Manalapan: Sheriff Shaun Golden wants first grade students to learn how to dial 9-1-1 properly through the Monmouth County Sheriff’s Office SEEK (Sheriff’s Emergency Education for Kids) 9-1-1 program. On Oct. 14, first graders from the Taylor Mills School in Manalapan were presented with SEEK 9-1-1, which is offered to elementary schools throughout Monmouth County.
“The importance of using the 9-1-1 emergency call number is vital to public safety,” said Sheriff Shaun Golden. “The goal of SEEK 9-1-1 is to teach children how to get help quickly for their own safety and for their families.”
The SEEK 9-1-1 program includes a fun video featuring animated characters who learn how the 9-1-1 system works. Instructor Richard Eisenbeis who conducts the program through the Monmouth County Sheriff’s Office gives the students an overview of when to dial 9-1-1, and, provides them with a hands on interactive session using telephone simulators to role play various emergency scenarios. Scenarios include what happens when a child hangs up without speaking to a 9-1-1 public safety telecommunicator, handling an injury, what to do if you are home alone and see a prowler and when it is not appropriate to call 9-1-1.

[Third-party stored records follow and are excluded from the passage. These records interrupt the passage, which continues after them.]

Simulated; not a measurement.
{"formula": "ScAgGe2", "space_group": "P4/mmm", "property": "electric field gradients and quadrupole couplings", "method": {"name": "r²SCAN", "program": "dft", "known_error": "In our tests on 74 crystals, 83 quadrupole couplings of various elements lay typically 10% from the measured ones, and within 25% four times in five, though small ones can be far off."}, "notes": ["The gradients are for atoms at rest. Vzz is the tensor's principal value of largest size. A coupling is the size of eQVzz/h, for the isotope's tabulated quadrupole moment Q (Stone, IAEA, INDC(NDS)-0833, 2021)."], "caution": "Some of these results are doubtful; see the notes after them.", "values": {"sites": {"Sc": {"Vzz_1e21_V_per_m2": -0.22, "asymmetry": 0.0, "Vzz_axis": "along c", "isotope": "45Sc", "quadrupole_coupling_size_MHz": 1.19, "highest_NQR_line_MHz": 0.255}, "Ag": {"Vzz_1e21_V_per_m2": 0.83, "asymmetry": 0.0}, "Ge": {"Vzz_1e21_V_per_m2": 12.9, "asymmetry": 0.57, "isotope": "73Ge", "quadrupole_coupling_size_MHz": 61.0, "highest_NQR_line_MHz": 9.9}}}, "structure": {"cell": {"a": 4.267, "c": 3.92}, "sites": [["Sc", "1a", 0, 0, 0], ["Ag", "1c", 0.5, 0.5, 0], ["Ge", "2e", 0, 0.5, 0.5]], "relaxed_in": "r²SCAN", "starting_structure": "a calculated one from the Alexandria database"}, "ground_state": {"method": "r²SCAN", "program": "dft", "energy_above_hull_meV_per_atom": 142, "magnetic_order": "none"}, "notes_on_the_results": {"notes": ["At Ag and Ge, a coarser mesh of k-points may change the gradient by up to a quarter, or by 0.04 × 10²¹ V/m² where it is small."]}, "run_times": {"this_property": ["r²SCAN single point with electric field gradients (4 atoms, 13,718 k-points): 12 s on 16 vCPUs (AMD EPYC).", "r²SCAN single point with electric field gradients (4 atoms, 5,488 k-points): 20 s on 4 vCPUs (AMD EPYC).", "Together these used 4.5 vCPU-minutes."]}}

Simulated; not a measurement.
{"formula": "Fe2Pd5Cu", "space_group": "I4/mmm", "property": "magnetic ground state among collinear orders", "method": {"name": "r²SCAN", "program": "dft", "known_error": "On metals of V to Ni other than oxides and halides in our tests, it told rightly whether a magnet has a net moment or is an antiferromagnet in 82 of 96, made strong magnets' net moments 14% too large on average, and gave moments to 13 of 22 that have no magnetic order. Its competing phases and elements may have used any of our builds. Put on one zero, their energies agreed within 0.13 meV per atom in nine of ten, but about one magnetic run in fifty ended in another state."}, "notes": ["The moments are spins alone, and a site's is that within a sphere whose radius is about 0.4 of its atom's shortest bond.", "A label such as Pd1 counts that element's sites, in the structure's order.", "r²SCAN puts the magnetic metals Cr, Fe and Co too low in energy beside many of their compounds, so one that has been made can seem unstable, most of all where that element is among its competing phases.", "Plain r²SCAN's moments in the antiferromagnetic metals that we tested were about right where the measured ones are large, but 1 to 2 μB too high where those are about 2 μB or less. Plain r²SCAN also gives moments, small or large, to many metals that have no magnetic order."], "caution": "Some of these results are doubtful; see the notes after them.", "values": {"magnetic_order": "antiferromagnetic", "kind_of_order_is_decided_in_this_method": true, "net_moment_μB_per_formula_unit": 0.0, "site_moments_μB": {"Fe": [3.58, -3.58], "Pd1": [0.15, -0.15], "Cu": [0.04, -0.04]}, "list_of_orders": [{"order": "the ground state's order (spins opposed in all of the Fe–Fe pairs at 3.69 Å and none at 3.90 Å)", "energy_meV_per_magnetic_atom": -25}, {"order": "spins opposed in none of the Fe–Fe pairs at 3.69 Å and all at 3.90 Å", "energy_meV_per_magnetic_atom": -6.0}, {"order": "parallel spins", "energy_meV_per_magnetic_atom": 0}, {"order": "spins opposed in none of the Fe–Fe pairs at 3.69 Å and half at 3.90 Å", "energy_meV_per_magnetic_atom": 16.7}]}, "structure": {"cell": {"a": 5.541, "c": 7.296}, "sites": [["Fe", "4c", 0, 0.5, 0], ["Pd", "2a", 0, 0, 0], ["Pd", "8f", 0.25, 0.25, 0.25], ["Cu", "2b", 0, 0, 0.5]], "relaxed_in": "r²SCAN", "starting_structure": "a calculated one from the Alexandria database"}, "ground_state": {"method": "r²SCAN", "program": "dft", "energy_above_hull_meV_per_atom": 21}, "notes_on_the_results": {"notes": ["By their coarse meshes of k-points, the list's energies can be several meV off.", "Spins are opposed in all of the Fe–Fe pairs at 3.65 Å and in none at 3.92 Å. The spins form alternating (001) layers, 3.6 Å apart.", "This is the lowest state found from eight collinear starts. The list's distances and energies, per Fe, are from rougher runs with fewer k-points, on the structure relaxed from parallel spins. With the two compared states relaxed and with the full k-points, this state lies 32 meV per Fe below parallel spins. The list leaves out further states, from +44 up."]}}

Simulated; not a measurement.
{"formula": "Cs2Rb2PtO4", "space_group": "C2/m", "property": "electric field gradients and quadrupole couplings", "method": {"name": "r²SCAN", "program": "dft", "known_error": "In our tests on 74 crystals, none a known magnet or with a U, 83 quadrupole couplings lay typically 10% from the measured ones, but small ones can be far off, and in four salts with nearly degenerate d orbitals Fe's Mössbauer splittings were mostly 1.6 to 3 times too large."}, "notes": ["The gradients are for atoms at rest. Vzz is the tensor's principal value of largest size. A coupling is the size of eQVzz/h, for the isotope's tabulated quadrupole moment Q (Stone, IAEA, INDC(NDS)-0833, 2021).", "Spin–orbit coupling is left out, which can move the gradients at and beside Pt. In our tests it moved some heavy elements' by next to nothing, and Bi's in Bi₂Se₃ by over half.", "The remaining notes are on the crystal's structure and ground state.", "The magnetic orders were compared without spin–orbit coupling, which is strong on Pt, and can change which is lowest.", "r²SCAN can choose the wrong magnetic order, or give one to a crystal that really has none."], "caution": "The crystal's structure or ground state is in some doubt; see the notes after the results.", "structure": {"cell": {"a": 10.237, "b": 6.641, "c": 6.352, "beta": 108.76}, "sites": [["Cs", "4i", 0.3849, 0, 0.1702], ["Rb", "4i", 0.1913, 0, 0.5913], ["Pt", "2a", 0, 0, 0], ["O", "8j", 0.1104, 0.2068, 0.1932]], "relaxed_in": "r²SCAN", "starting_structure": "a calculated one, made by putting other elements into a structure from the Materials Project or the Crystallography Open Database and relaxing it with the learned potential PET-OMat"}, "values": {"sites": {"Cs": {"Vzz_1e21_V_per_m2": 15.4, "asymmetry": 0.67, "isotope": "133Cs", "quadrupole_coupling_size_MHz": 1.27, "highest_NQR_line_MHz": 0.26}, "Rb": {"Vzz_1e21_V_per_m2": 7.91, "asymmetry": 0.8, "Vzz_axis": "at 80° to its shortest bond (to O)", "isotope": "87Rb", "quadrupole_coupling_size_MHz": 25.5, "highest_NQR_line_MHz": 14.1}, "Pt": {"Vzz_1e21_V_per_m2": null}, "O": {"Vzz_1e21_V_per_m2": 9.89, "asymmetry": 0.25, "isotope": "17O", "quadrupole_coupling_size_MHz": 6.12, "highest_NQR_line_MHz": 1.81}}}, "ground_state": {"method": "r²SCAN", "program": "dft", "energy_above_hull_meV_per_atom": 0, "magnetic_order": "antiferromagnetic"}, "notes_on_the_results": {"notes": ["In 10²¹ V/m², Vzz comes out as −22.3 (asymmetry 0.80) at Pt. That isn't given as a value, since it's what is left of large parts that cancel, on which our codes have disagreed.", "The gradients are those of the magnetic state, whose order, uneven filling of the orbitals or slight distortion can give a site a gradient or an asymmetry that the structure's symmetry forbids. Where it makes a site's atoms differ, the largest is given. Vzz runs from −8.41 to +9.89 at O. An NQR line leaves out the hyperfine field of that order, which would split it.", "The remaining notes are on the crystal's structure and ground state.", "In its magnetic order, a distortion strains the crystal by up to 0.5% and shifts atoms by up to 0.05 Å, which is averaged out in the structure that is given.", "Without a U, the gap in r²SCAN of a compound with moments on an open d shell can be several times too narrow."]}, "run_times": {"this_property": ["r²SCAN single point with electric field gradients (18 atoms, 224 k-points, spin-polarised): 64 s on 16 vCPUs (AMD EPYC)."]}}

The Monmouth County 9-1-1 Communications Center serves 45 of the county’s 53 municipalities and receives approximately 1,200 calls per day.
A large percentage of the 9-1-1 calls received are wrong numbers, prank calls, hang ups or non-emergencies. During the presentation, SEEK 9-1-1 instructors emphasize the appropriate times to call 9-1-1 and when other non-emergency phone numbers should be used.
“The Sheriff’s Office is committed to safety and youth education and we’re proud to make the SEEK 9-1-1 program available to the Taylor Mills School,” said Sheriff Golden. “It’s important for students and adults to remember to SEEK 9-1-1 during an emergency.”
The SEEK 9-1-1 Program recently reached its 45,000th participant mark.